Now, not so much. China's near-term growth is an open question, as its new leadership attempts to curb the unsustainable credit-fuelled boom. Until recently, global markets had not seemed to recognize that a growth recession was even a possibility. Certainly, if there ever is a pause in China's heady growth, today's emerging-market turmoil will seem like a mere hiccup compared to the earthquake that will ensue.
There are other notable, if less consequential, fundamentals in the mix. The shale-gas revolution in the US is changing the global energy equation. Energy exporters such as Russia are feeling the downward pressure on export prices. At the same time, hyper-low-cost energy in the US is affecting Asian manufacturers' competitiveness, at least for some products. And, as Mexico reforms its energy sector, the range of pressures on Asian manufacturing will expand; Mexico is already benefiting from cost pressures in China.

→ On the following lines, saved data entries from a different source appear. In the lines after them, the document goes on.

Relaxed structures from a DFT study of these cases:
- a Si dangling bond (backed by two Si and one O) with added F near the interface of HfO2/SiO2 on Si(001) (model 2)
- a Si dangling bond (backed by two Si and one O) near the interface of HfO2/SiO2 on Si(001) (model 2)

They can include metastable forms and reference structures, such as a clean host or a free molecule. Learned potentials proposed many of the starting structures, and made any amorphous part.

A periodic cell (FH4Hf33O130Si122, charge +1), relaxed in r2SCAN:
290
Lattice="10.8885 0 0 0 10.8885 0 -0.2638 -0.329 39.0348" pbc="T T T"
O 7.966 8.037 0.17
O 2.763 8.095 0.232
O 2.692 2.61 0.318
Si 1.676 6.914 0.55
Si 9.048 9.217 0.517
Si 7.377 1.664 0.595
Si 6.859 6.92 0.623
Si 1.601 1.457 0.692
Si 9 3.475 0.668
Si 3.881 9.21 0.683
Si 3.766 3.748 0.77
Si 10.802 8.056 1.688
Si 5.489 2.557 1.818
Si 8.056 5.285 1.844
Si 10.8 2.574 1.91
Si 2.636 5.343 2.043
Si 5.386 8.052 2.046
Si 2.722 10.762 1.98
Si 8.116 10.797 2.004
Si 9.482 6.676 3.157
Si 1.272 9.37 3.194
Si 4.123 1.235 3.278
Si 9.546 1.192 3.335
Si 1.224 3.974 3.314
Si 6.713 3.985 3.257
Si 4.037 6.659 3.381
Si 6.717 9.465 3.351
Si 2.694 2.608 4.598
Si 8.138 2.643 4.574
Si 10.78 5.358 4.644
Si 2.618 8.041 4.638
Si 8.12 8.036 4.587
Si 0.026 10.731 4.641
Si 5.383 5.281 4.705
Si 5.372 10.771 4.731
Si 6.75 1.335 5.95
Si 9.539 9.359 5.948
Si 1.364 1.23 5.988
Si 9.451 3.977 6.008
Si 1.272 6.681 6.022
Si 6.77 6.667 6.003
Si 3.968 9.395 6.038
Si 4.007 3.933 6.054
Si 8.411 0.173 7.076
Si 0.019 2.647 7.316
Si 5.291 7.938 7.347
Si 5.391 2.58 7.419
Si 2.629 5.311 7.386
Si 8.078 5.297 7.39
Si 10.804 8.014 7.415
Si 2.631 10.742 7.41
F 7.463 10.15 8.238
Si 4.017 1.186 8.746
Si 9.577 1.337 8.714
Si 1.303 3.962 8.752
Si 6.728 3.96 8.784
Si 3.96 6.63 8.791
Si 9.421 6.643 8.758
Si 1.268 9.371 8.773
Si 6.393 9.038 9.061
Si 2.652 2.561 10.082
Si 8.123 2.592 10.107
Si 10.764 5.265 10.113
Si 10.737 10.696 10.09
Si 5.33 5.275 10.155
Si 8.047 7.879 10.228
Si 2.605 8.008 10.166
Si 5.237 10.692 10.214
Si 1.242 1.183 11.368
Si 6.756 1.16 11.395
Si 3.99 3.889 11.501
Si 1.199 6.622 11.48
Si 9.363 9.35 11.52
Si 9.449 3.941 11.569
Si 6.679 6.571 11.596
Si 3.926 9.352 11.605
Si 2.516 -0.108 12.824
Si -0.002 2.517 12.811
Si 5.424 2.486 12.775
Si 2.578 5.267 12.809
Si 10.708 7.95 12.879
Si 5.382 8.024 12.927
Si 8.011 10.741 12.87
Si 8.028 5.252 12.992
Si 3.942 1.25 14.112
Si 9.475 1.188 14.135
Si 3.963 6.613 14.142
Si 1.21 9.357 14.146
Si 1.343 3.84 14.243
Si 6.694 3.781 14.289
Si 9.321 6.69 14.395
Si 6.638 9.481 14.353
Si 4.931 4.887 15.358
Si 10.523 4.922 15.408
Si 2.767 8.165 15.413
Si 3.361 3.111 15.457
Si 10.611 10.543 15.485
Si 8.358 2.647 15.581
Si 4.845 10.543 15.573
Si 8.245 8.461 15.738
O 9.394 3.862 15.928
O 3.842 9.293 15.918
O 9.483 9.483 16.05
H 0.374 0.302 16.655
O 0.47 5.313 16.722
O 2.041 7.482 16.689
H 5.237 5.233 16.774
O 5.023 0.405 17.01
O 8.042 1.86 16.964
O 3.762 2.704 17.017
O 7.517 8.31 17.205
Si 1.166 6.459 17.573
Si 4.623 1.685 17.946
O -0.035 7.298 18.239
Si 7.586 1.445 18.476
O 7.52 10.698 18.524
O 6.067 2.074 18.61
O 2.135 5.626 18.567
Si 7.552 9.087 18.648
O 3.854 7.464 19.108
O 3.568 1.495 19.182
O 8.892 8.623 19.424
O 4.192 9.985 19.438
O 6.313 8.502 19.537
O 8.632 2.018 19.568
Si 10.318 7.882 19.642
Si 3.064 6.196 19.749
Si 4.74 8.55 19.918
Si 3.622 0.333 20.282
O 4.193 5.19 20.269
O 0.573 8.755 20.304
O 10.443 3.814 20.579
O 9.927 6.59 20.605
Si 9.635 2.404 20.831
O 6.798 5.786 20.815
O 2.008 6.559 20.949
O 2.206 -0.129 20.967
O 10.721 1.159 21.015
Si 5.418 5.119 21.325
O 4.556 0.7 21.531
O 4.241 8.376 21.466
O 5.551 3.565 21.702
O 6.962 10.464 21.723
Hf 8.256 6.686 21.782
Hf 1.932 8.51 21.766
Si 0.999 0.545 21.945
Hf 0.247 5.235 21.857
O 8.756 2.456 22.201
O 9.104 8.636 22.234
Si 5.687 0.224 22.542
O 6.823 7.968 22.68
Si 7.711 9.368 22.673
O 0.65 10.017 22.708
O 5.077 5.773 22.827
O 1.668 1.571 22.95
O 9.22 5.427 22.882
O 0.559 7.366 23.004
O 0.013 3.68 23.06
O 2.038 5.028 23.153
O 6.103 1.493 23.473
Hf 5.412 3.508 23.644
O 2.911 8.206 23.567
Hf 4.917 7.724 23.66
O 5.398 9.992 23.713
Hf 9.131 3.334 23.944
O 8.173 10.088 24.048
Hf 1.635 3.191 24.141
Hf 10.353 8.88 24.071
O 3.688 2.768 24.325
O 7.207 3.99 24.287
Hf 1.948 6.569 24.502
O 8.934 7.737 25.004
Hf 6.708 0.37 25.238
O -0.111 2.418 25.228
O 3.812 6.535 25.197
O 8.277 1.859 25.281
O 6.145 7.497 25.314
O 0.629 5.227 25.357
O 0.093 10.268 25.438
O 0.647 7.836 25.648
O 5.216 4.334 25.87
O 9.097 4.477 25.941
Hf 9.957 6.34 26.139
O 5.841 1.921 26.157
O 2.066 3.365 26.157
Hf 9.817 0.835 26.298
Hf 3.918 2.674 26.436
Hf 7.177 3.581 26.408
Hf 7.474 8.54 26.501
O 5.732 10.004 26.459
O 8.231 10.46 26.541
Hf 5.162 6.247 26.767
Hf 0.237 3.715 27.038
O 3.311 0.878 27.199
Hf 1.228 9.45 27.176
O 3.103 8.711 27.292
O 6.849 5.217 27.539
O 8.944 7.529 27.512
O 9.733 2.331 27.692
O 0.058 0.052 27.9
O -0.152 5.563 27.878
O 6.222 7.742 27.88
Hf 4.52 10.057 28.149
O 3.814 6.095 28.249
O 7.248 2.779 28.312
O 3.863 3.371 28.342
O 1.123 2.69 28.525
O 0.753 8.056 28.514
O 6.468 10.056 29.106
Hf 2.836 1.712 29.153
Hf 2.729 7.605 29.247
O 2.362 10.212 29.185
Hf 9.927 7.117 29.309
O 4.642 0.816 29.377
Hf 10.484 1.374 29.449
Hf 7.17 4.474 29.531
O 8.609 0.711 29.616
Hf 6.612 1.249 29.564
O 8.883 5.422 29.748
O 4.417 8.559 29.678
Hf 6.367 8.065 29.935
Hf 4.107 4.654 30.004
O 5.902 5.974 30.003
O 8.512 8.367 30.11
O 5.669 3.151 30.272
O 1.427 1.231 30.517
O 2.694 5.948 30.514
O 2.906 3.161 30.822
O 10.492 10.406 30.789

Japan's Abenomics is also important for some countries, as the sharp depreciation in the value of the yen puts pressure on Korea in particular and on Japan's Asian competitors in general. In the long run, a Japanese resurgence would, of course, be beneficial to the region's economies.
Stability in the eurozone has been perhaps the single most important positive factor underpinning market confidence in the last year. But, as periphery countries move into current-account balance and northern countries such as Germany run massive surpluses, the flipside has been deterioration in emerging-market surpluses, heightening their vulnerabilities.